Print the line where "(Fm-3m): volume 16.88" occurs and every line that follows it in the data below, ending with the last line, precisely as written.
** Opening SUPPLIED DATA block **
{"compound": "RuPb2TaO6", "space_group": "Fm-3m", "system": "-3% biaxial strain in the (111) plane", "method": "PET-OMat-S (machine-learned potential)", "V/N [Å³/atom]": 13}
{"compound": "Hg2Cd2S3Se", "space_group": "P3m1", "method": "DFT (PBE)", "V/N [Å³/atom]": 27}
{"compound": "PbCdI4", "space_group": "R-3m", "method": "r²SCAN+rVV10", "V/N [Å³/atom]": 39}
{"compound": "PbGa2O4", "space_group": "Cc", "system": "-0.75% biaxial strain in the (001) plane", "expt.": "unstrained PbGa2O4 (P1): volume 15.07 Å³/atom (diffraction)", "method": "PET-OMat-S (machine-learned potential)", "V/N [Å³/atom]": 16}
{"compound": "LiZn", "space_group": "Pm-3m", "expt.": "LiZn (Fd-3m): volume 15.14 Å³/atom (diffraction)", "method": "DFT (PBE)", "V/N [Å³/atom]": 15}
{"compound": "ThPt", "space_group": "Cmcm", "method": "DFT (PBEsol)", "V/N [Å³/atom]": 24}
{"compound": "InB4Sb5", "space_group": "Cm", "method": "DFT (PBEsol)", "V/N [Å³/atom]": 20}
{"compound": "W3MoSe4Te4", "space_group": "Pmm2", "system": "-1.5% biaxial strain in the (010) plane", "method": "PET-OMat-S+D3(BJ) (machine-learned potential)", "V/N [Å³/atom]": 22}
{"compound": "C15 CaPd2", "space_group": "Fd-3m", "system": "at 1.5 GPa", "method": "AM05", "V/N [Å³/atom]": 18}
{"compound": "HfTaSi4", "space_group": "F222", "method": "DFT (PBE)", "V/N [Å³/atom]": 15}
{"compound": "BP", "space_group": "P-6m2", "expt.": "BP (F-43m): volume 11.77 Å³/atom (diffraction)", "method": "DFT (PBEsol)", "V/N [Å³/atom]": 10}
{"compound": "Cu3TaSe4", "space_group": "P-43m", "method": "DFT (PBEsol)", "V/N [Å³/atom]": 22}
{"compound": "cubic BaSnO3", "space_group": "Pm-3m", "system": "-0.5% uniaxial strain along [001]", "expt.": "unstrained BaSnO3 (Pm-3m): volume 13.87 Å³/atom (diffraction)", "method": "PET-OMat-S (machine-learned potential)", "V/N [Å³/atom]": 15}
{"compound": "β-LiPb", "space_group": "Pm-3m", "expt.": "volume 21.84 Å³/atom (diffraction)", "method": "DFT (PBE)", "V/N [Å³/atom]": 23}
{"compound": "AlCu", "space_group": "R-3m", "system": "+1% biaxial strain in the (10-10) plane", "expt.": "unstrained AlCu (C2/m): volume 14.03 Å³/atom (diffraction)", "method": "EAM (force field)", "V/N [Å³/atom]": 14}
{"compound": "EuNi3In6", "space_group": "Pmmn", "method": "PBE+U", "V/N [Å³/atom]": 21}
{"compound": "In2AlGaAs4", "space_group": "Pm", "system": "+1.5% biaxial strain in the (010) plane", "method": "DFT (PBE)", "V/N [Å³/atom]": 27}
{"compound": "TaWB2", "space_group": "R-3m", "method": "MACE-MPA-0 (machine-learned potential)", "V/N [Å³/atom]": 12}
{"compound": "Pb2HfSnO6", "space_group": "P4/mmm", "method": "RPBE", "V/N [Å³/atom]": 15}
{"compound": "Ba2ZrSnO6", "space_group": "P4/mmm", "system": "+2.4% biaxial strain in the (110) plane", "method": "rigid-ion Morse (force field)", "V/N [Å³/atom]": 15}
{"compound": "NiZnSn2", "space_group": "P-3m1", "method": "DFT (PBEsol)", "V/N [Å³/atom]": 19}
{"compound": "B2 CoFe", "expt.": "volume 11.66 Å³/atom (diffraction)", "method": "DFT (PBEsol)", "V/N [Å³/atom]": 11}
{"compound": "bcc Au", "expt.": "Au (Fm-3m): volume 16.88 Å³/atom (293 K, diffraction)", "method": "r²SCAN+rVV10", "V/N [Å³/atom]": 17}
{"compound": "CrMnO4", "space_group": "P2_1/m", "system": "+1.6% uniaxial strain along [001]", "expt.": "unstrained CrMnO4 (Cmcm): volume 12.84 Å³/atom (298 K, diffraction)", "method": "MACE-MPA-0 (machine-learned potential)", "V/N [Å³/atom]": 11}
** Closing SUPPLIED DATA block **
OUTPUT OF THE EXERCISE ->
{"compound": "bcc Au", "expt.": "Au (Fm-3m): volume 16.88 Å³/atom (293 K, diffraction)", "method": "r²SCAN+rVV10", "V/N [Å³/atom]": 17}
{"compound": "CrMnO4", "space_group": "P2_1/m", "system": "+1.6% uniaxial strain along [001]", "expt.": "unstrained CrMnO4 (Cmcm): volume 12.84 Å³/atom (298 K, diffraction)", "method": "MACE-MPA-0 (machine-learned potential)", "V/N [Å³/atom]": 11}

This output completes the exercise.